What types of big batteries or other energy storage systems will work best with renewable energy and the existing grid to ensure reliable power...

What types of big batteries or other energy storage systems will work best with renewable energy and the existing grid to ensure reliable power supplies in the future? A two-year research project under way in Arizona is seeking the answer to that question.

The Energy Storage Management Research and Testing (SMRT) site is being developed through a team effort involving German solar power company SOLON, Tucson Electric Power (TEP) and the Arizona Research Institute for Solar Energy (AzRISE) at the University of Arizona. Saft Batteries is now the latest to come on board, providing lithium-ion batteries to help support the various tests to take place.

The project’s goal is to test how well different energy storage technologies can work with photovoltaic (PV) solar panels to provide reliable power for the grid. Knowing the best strategies can help utilities make the most of their growing renewable portfolios, which — while providing clean energy — can be harder to manage because of their intermittent nature.

“Storage for renewable energy will be essential for utilities, as they increase the penetration of clean energy generation into the utilities’ grids,” said William Richardson, SOLON’s director of research & development for SOLON Corporation.

The SMRT site (sounds like a James Bond-type organization, doesn’t it?) features a 1.6-megawatt (MW) solar plant built by SOLON that can have accommodate a variety of new or replacement storage technologies for testing. The first phase, launched this August, began with a compressed-air energy storage (CAES) technology that was designed and built by faculty and students at the University of Arizona.
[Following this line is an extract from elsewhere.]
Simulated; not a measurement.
{"formula": "HfRhIrPt", "space_group": "Pmmm", "property": "relaxed structure and formation energy", "method": {"name": "r²SCAN", "program": "dft", "known_error": "On alloys and other crystals with few anions or none in our tests, it missed measured formation enthalpies by 0.05 eV per atom and volumes by 1.5% on average. Its competing phases and elements may have used any of our builds. Put on one zero, their energies agreed within 0.13 meV per atom in nine of ten, but about one magnetic run in fifty ended in another state."}, "notes": ["A learned potential took the relaxation's first steps, and DFT finished it. No distortion of lower symmetry was looked for, except any that an order of spins or orbitals brings, so the crystal may be unstable against one.", "The values with spin–orbit coupling rest on a further run, with no atom moved. All the others leave it out.", "The hull is built from a list of measured and predicted phases of these elements, in the same method. Most of those were relaxed by a learned potential and then loosely by DFT, which in a few left the potential's cell as it was.", "In our tests the cohesive energies of 22 transition metals missed by 0.4 eV per atom on average, and a compound carries its elements' errors in proportion.", "The states at the Fermi level are averaged over about 0.1 eV.", "The formation energy is relative to hcp Hf, fcc Rh, fcc Ir and fcc Pt.", "Our list of phases has no other structure of this formula, so none was compared."], "values": {"formation_energy_eV_per_atom": -0.951, "energy_above_hull_meV_per_atom": 10, "cohesive_energy_eV_per_atom": 7.1, "band_gap_eV": 0.0, "states_at_fermi_level_per_eV_per_atom": 0.47, "unenhanced_sommerfeld_coefficient_mJ_per_K2_per_mol_of_atoms": 1.11, "density_g_per_cm3": 18.02, "volume_Å3_per_atom": 15.4, "magnetic_order": "none", "formation_energy_with_spin_orbit_eV_per_atom": -0.946, "band_gap_with_spin_orbit_eV": 0.0, "states_at_fermi_level_with_spin_orbit_per_eV_per_atom": 0.46, "dimensions_of_bonding": 3, "is_polar": false, "nearest_neighbours_Å": {"Hf–Ir": 2.78, "Rh–Pt": 2.78}, "neighbours": {"Hf": "4 Ir at 2.78 Å, 4 Rh at 2.79 Å and 4 Pt at 2.81 Å [cuboctahedron]", "Rh": "4 Pt at 2.78 Å, 4 Hf at 2.79 Å and 4 Ir at 2.81 Å [cuboctahedron]", "Ir": "4 Hf at 2.78 Å, 4 Pt at 2.79 Å and 4 Rh at 2.81 Å [cuboctahedron]", "Pt": "4 Rh at 2.78 Å, 4 Ir at 2.79 Å and 4 Hf at 2.81 Å [cuboctahedron]"}, "shortest_distances_of_other_pairs_Å": {"Hf–Hf": 3.89, "Rh–Rh": 3.89, "Ir–Ir": 3.89, "Pt–Pt": 3.89}, "lowest_mixture_of_other_formulas": [{"formula": "Hf2Rh3Pt3", "space_group": "Pmmm", "share_of_atoms": 0.667, "formation_energy_eV_per_atom": -1.017, "structure_is_from": "Alexandria"}, {"formula": "HfIr3", "space_group": "Pm-3m", "share_of_atoms": 0.333, "formation_energy_eV_per_atom": -0.848, "structure_is_from": "the Materials Project"}], "energy_above_that_mixture_meV_per_atom": 10}, "structure": {"cell": {"a": 3.892, "b": 3.97, "c": 3.987}, "sites": [["Hf", "1a", 0, 0, 0], ["Rh", "1d", 0.5, 0, 0.5], ["Ir", "1f", 0.5, 0.5, 0], ["Pt", "1g", 0, 0.5, 0.5]], "relaxed_in": "r²SCAN", "before_relaxation": {"source": "a calculated one from the Alexandria database", "space_group": "Pmmm", "cell": {"a": 3.923, "b": 3.992, "c": 4.012}, "sites": [["Hf", "1a", 0, 0, 0], ["Rh", "1d", 0.5, 0, 0.5], ["Ir", "1f", 0.5, 0.5, 0], ["Pt", "1g", 0, 0.5, 0.5]]}}, "notes_on_the_results": {"notes": ["No lower state came from starting with parallel or opposed spins."]}, "run_times": {"relaxation_and_ground_state": ["The learned potential PET-MAD, first guess at the structure, which DFT may not use (4 atoms): 16 s on 4 vCPUs (AMD EPYC).", "r²SCAN single point, 11 runs: from 6 s (4 atoms, 500 k-points, light settings) to 21 s (8 atoms, 250 k-points, spin-polarised, light settings) on 4 vCPUs (AMD EPYC), summing to 2.4 min.", "r²SCAN relaxation (4 atoms, 588 k-points, 4 steps): 17 s on 4 vCPUs (AMD EPYC).", "r²SCAN relaxation (4 atoms, 3,456 k-points, 5 steps): 20 s on 16 vCPUs (AMD EPYC).", "r²SCAN single point with band energies (4 atoms, 686 k-points, bands at 530 k-points): 28 s on 4 vCPUs (AMD EPYC).", "r²SCAN single point with density of states (4 atoms, 2,304 k-points): 26 s on 4 vCPUs (AMD EPYC).", "r²SCAN+SOC single point with density of states (4 atoms, 2,304 k-points): 27 s on 16 vCPUs (AMD EPYC).", "Together these used 28 vCPU-minutes."]}}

CAES appears to be a good option for longer-term energy storage that can “save up” solar power for hours, days, weeks or longer. On the other hand, lithium-ion batteries might prove the better choice for managing short-term variability — ie, dealing with on-and-off fluctuations in solar power caused by passing clouds. Advanced batteries from Saft are due to arrive at the test site this fall for phase-two tests.

“Reliance on solar, wind and other renewable resources is on the rise, making this a fundamental opportunity to assess Saft’s Li-ion technology and its capabilities,” said Blake Frye, vice president of sales, Energy Storage, for Saft North America.

Additional technologies are scheduled for testing next spring.